Feb. 20 (UPI) -- Members of the European Union remain dependent on fossil fuels even with robust low-carbon policies, the bloc's record-keeping arm reported.
European energy consumption was below its peak from 2006 by a little more than 11 percent, Eurostat reported. Nearly 75 percent of that demand, however, was supported by fossil fuels.
Two years ago, greenhouse gas emissions in the European Union were 22 percent below a benchmark set to 1990 levels, beating the bloc's goal ahead of schedule. The share of renewable energy on the collective grid is 16 percent, based on 2014 data, with three years left to the end of the 2020 agenda.
The region already has plans to cut emissions of carbon dioxide, a potent greenhouse gas, by at least 40 percent by 2030. Fossil fuels remain the dominant source of energy by far, although usage rates have declined steadily in the 15-year period ending in 2015.
"However, over this period, EU dependency on imports of fossils fuels has increased, with 73 percent imported in 2015 compared with just over half in 1990," Eurostat reported.
By country, Germany is the largest energy consumer in the EU, but also is among the leaders in renewable energy use.
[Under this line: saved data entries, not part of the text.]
Computed values

F-terminated α-Al2O3(0001) (15.3 F/nm²), reaction Al* + 3 F* + SiI4(g) → Al vacancy + AlF2I(g) + SiFI3(g) at a top Al atom (originally bonded to 3 O and 3 F), 1.37 nm² surface cell
functional: HSE06-D3(BJ)//r2SCAN+rVV10
remark: r2SCAN+rVV10 missed its lab check on which materials etch
overall ΔE per removed atom: 4.44 eV

bulk ZnO (P63mc), etch reaction ZnO(s) + 2 HCl(g) + THF(g) → ZnCl2(THF)(g) + H2O(g)
functional: r2SCAN+rVV10
overall ΔE per removed atom: -0.73 eV

fluorinated In2O3(111) surface of the bixbyite phase at a F coverage of 3.4 nm⁻², reaction In* + 3 F* + 3 HCl(g) → In vacancy + InCl3(g) + 3 HF(g) at a top In atom (originally bonded to 3 O and 3 F), 1.78 nm² surface cell
functional: HSE06-D3(BJ)//r2SCAN+rVV10
remark: r2SCAN+rVV10 missed its lab check on which materials etch
overall ΔE per removed atom: 4.07 eV

NiCl2(10-14), reaction Ni* + 2 Cl* + Hacac(g) → Ni vacancy + NiCl(acac)(g) + HCl(g) at a top Ni atom (originally bonded to 5 Cl), 1.44 nm² cell
functional: rev-vdW-DF2//r2SCAN+rVV10
remark: r2SCAN+rVV10 missed its lab check on which materials etch
overall ΔE per removed atom: 2.61 eV

fluorinated β-Ga2O3(010), with 11.6 F per nm², reaction Ga* + 3 F* + 3 CH4(g) → Ga vacancy + Ga(CH3)3(g) + 3 HF(g) at a top Ga atom (originally bonded to 3 F and 2 O), 1.37 nm² cell
functional: rev-vdW-DF2//r2SCAN+rVV10
remark: r2SCAN+rVV10 missed its lab check on which materials etch; the surface is metastable, as it has a lower form
overall ΔE per removed atom: 6.82 eV

glassy AlF3, reaction Al* + 3 F* + SiH4(g) → Al vacancy + AlHF2(g) + SiH3F(g) at a top Al atom (originally bonded to 5 F), 1.39 nm² surface cell
functional: rev-vdW-DF2//r2SCAN+rVV10
remark: r2SCAN+rVV10 missed its lab check on which materials etch; one site of one small amorphous model
overall ΔE per removed atom: 4.10 eV

GaF3(01-12) with a single extra GaF3 formula unit, reaction Ga* + 3 F* + Sn(acac)2(g) → GaF2(acac)(g) + SnF(acac)(g) at the added Ga atom (originally bonded to 6 F), 2.01 nm² surface cell
functional: rev-vdW-DF2//r2SCAN+rVV10
remark: r2SCAN+rVV10 missed its lab check on which materials etch
overall ΔE per removed atom: 0.98 eV

chlorine-terminated m-HfO2(-111) with a Cl surface density of 9.2 nm⁻², reaction Hf* + 4 Cl* + 2 HI(g) → Hf vacancy + HfCl2I2(g) + 2 HCl(g) at a top Hf atom (originally bonded to 4 O and 3 Cl), 1.31 nm² surface cell
functional: RPBE//r2SCAN+rVV10
remark: r2SCAN+rVV10 missed its lab check on which materials etch; includes the strain of a crowded layer; may include a rearrangement of the surface
overall ΔE per removed atom: -2.14 eV

solid MgCl2 (R-3m), etch reaction MgCl2(s) + 2 iPrOH(g) → Mg(OiPr)2(g) + 2 HCl(g)
functional: r2SCAN+rVV10
overall ΔE per removed atom: 4.45 eV

solid LaF3 (P-3c1), etch reaction LaF3(s) + 3 HNMe2(g) → La(NMe2)3(g) + 3 HF(g)
functional: ωB97M-V//r2SCAN+rVV10
remark: only r2SCAN+rVV10 has a lab check's verdict
overall ΔE per removed atom: 9.37 eV

δ-ZnCl2 cut to expose its (100) plane, reaction Zn* + 2 Cl* + NMe3(g) → Zn vacancy + ZnCl2(NMe3)(g) at a top Zn atom (originally bonded to 4 Cl), 1.82 nm² surface cell
functional: r2SCAN+rVV10
remark: not checked against measurements
overall ΔE per removed atom: 1.42 eV

HfF4(100) with a single extra HfF4 formula unit, reaction Hf* + 4 F* + 4 Sn(acac)2(g) → Hf(acac)4(g) + 4 SnF(acac)(g) at the added Hf atom (originally bonded to 6 F), 1.52 nm² surface cell
functional: HSE06-D3(BJ)//r2SCAN+rVV10
remark: r2SCAN+rVV10 missed its lab check on which materials etch
overall ΔE per removed atom: 0.83 eV

HfF4(100), reaction Hf* + 4 F* + CF3COOH(g) → Hf vacancy + HfF3(CF3COO)(g) + HF(g) at a top Hf atom (originally bonded to 6 F), 1.52 nm² cell
functional: rev-vdW-DF2//r2SCAN+rVV10
remark: r2SCAN+rVV10 missed its lab check on which materials etch
overall ΔE per removed atom: 3.00 eV

YF3(010) slab, reaction Y* + 3 F* + 3 Hhfac(g) → Y vacancy + Y(hfac)3(g) + 3 HF(g) at a top Y atom (originally bonded to 8 F), 1.66 nm² surface cell
functional: RPBE//r2SCAN+rVV10
remark: r2SCAN+rVV10 missed its lab check on which materials etch
overall ΔE per removed atom: 2.49 eV

Ni bulk crystal (Fm-3m), etch reaction Ni(s) + 2 PF3(g) → Ni(PF3)2(g)
functional: r2SCAN+rVV10
overall ΔE per removed atom: 1.09 eV

SrF2(111) slab, reaction Sr* + 2 F* + CH3OH(g) → Sr vacancy + SrF(OCH3)(g) + HF(g) at a top Sr atom (originally bonded to 7 F), 1.29 nm² surface cell
functional: HSE06-D3(BJ)//r2SCAN+rVV10
remark: r2SCAN+rVV10 missed its lab check on which materials etch
overall ΔE per removed atom: 7.33 eV

amorphous AlOF, reaction Al* + 3 F* + 2 CO(g) → Al vacancy + AlF3(CO)2(g) at a top Al atom (originally bonded to 4 F and 2 O), in a rebuilt form of the surface, 1.39 nm² cell
functional: ωB97M-V//r2SCAN+rVV10
remark: not checked against measurements; one site of one small amorphous model
overall ΔE per removed atom: 4.43 eV

bulk MnCl2 (R-3m), etch reaction MnCl2(s) + 2 Hacac(g) → Mn(acac)2(g) + 2 HCl(g)
functional: HSE06-D3(BJ)//r2SCAN+rVV10
remark: only r2SCAN+rVV10 has a lab check's verdict
overall ΔE per removed atom: 2.32 eV

clean CaO(100) slab, reaction Ca* + 2 H(Me2amd)(g) → Ca vacancy holding 2 H + Ca(Me2amd)2(g) (Me2amd = N,N'-dimethylacetamidinate) at a top Ca atom (originally bonded to 5 O), 1.37 nm² surface cell
functional: ωB97M-V//r2SCAN+rVV10
remark: r2SCAN+rVV10 missed its lab check on which materials etch
overall ΔE per removed atom: 1.37 eV

solid ZrF4 (C2/c), etch reaction ZrF4(s) + C2H6(g) → ZrF3(C2H5)(g) + HF(g)
functional: ωB97M-V//r2SCAN+rVV10
remark: only r2SCAN+rVV10 has a lab check's verdict
overall ΔE per removed atom: 5.03 eV

solid InF3 (R-3c), etch reaction InF3(s) + 3 HI(g) → InI3(g) + 3 HF(g)
functional: r2SCAN+rVV10
overall ΔE per removed atom: 0.78 eV

ZnF2(110) slab, reaction Zn* + 2 F* + PMe3(g) → Zn vacancy + ZnF2(PMe3)(g) at a top Zn atom (originally bonded to 5 F), 1.65 nm² surface cell
functional: RPBE//r2SCAN+rVV10
remark: not checked against measurements
overall ΔE per removed atom: 1.11 eV

SnF4(001) slab, reaction Sn* + 4 F* + Al(CH3)3(g) → Sn vacancy + SnF3(CH3)(g) + AlF(CH3)2(g) at a top Sn atom (originally bonded to 6 F), 1.65 nm² surface cell
functional: ωB97M-V//r2SCAN+rVV10
remark: r2SCAN+rVV10 missed its lab check on which materials etch
overall ΔE per removed atom: 2.39 eV

MgF2(110), reaction Mg* + 2 F* + SiI4(g) → Mg vacancy + MgFI(g) + SiFI3(g) at a top Mg atom (originally bonded to 5 F), 1.58 nm² cell
functional: r2SCAN+rVV10
remark: this method missed its lab check on which materials etch
overall ΔE per removed atom: 5.35 eV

Denmark, meanwhile, cut its fossil fuel consumption the most over the 15 year period, moving from 91 percent to 69 percent.
"However, the large majority of member states remains highly reliant on fossil fuels for their energy consumption," the report read.
Since 1990, the regional gross domestic product grew by 50 percent, while emissions declined 22 percent, showing the European economy was decoupling from fossil fuels.
In January, Werner Hoyer, the president of the European Investment Bank, called on the broader European community to "lead the free world against the climate skeptics." By embracing a low-carbon economy, the bloc has cut its import bills for fossil fuels by $17 billion since climate benchmarks were adopted.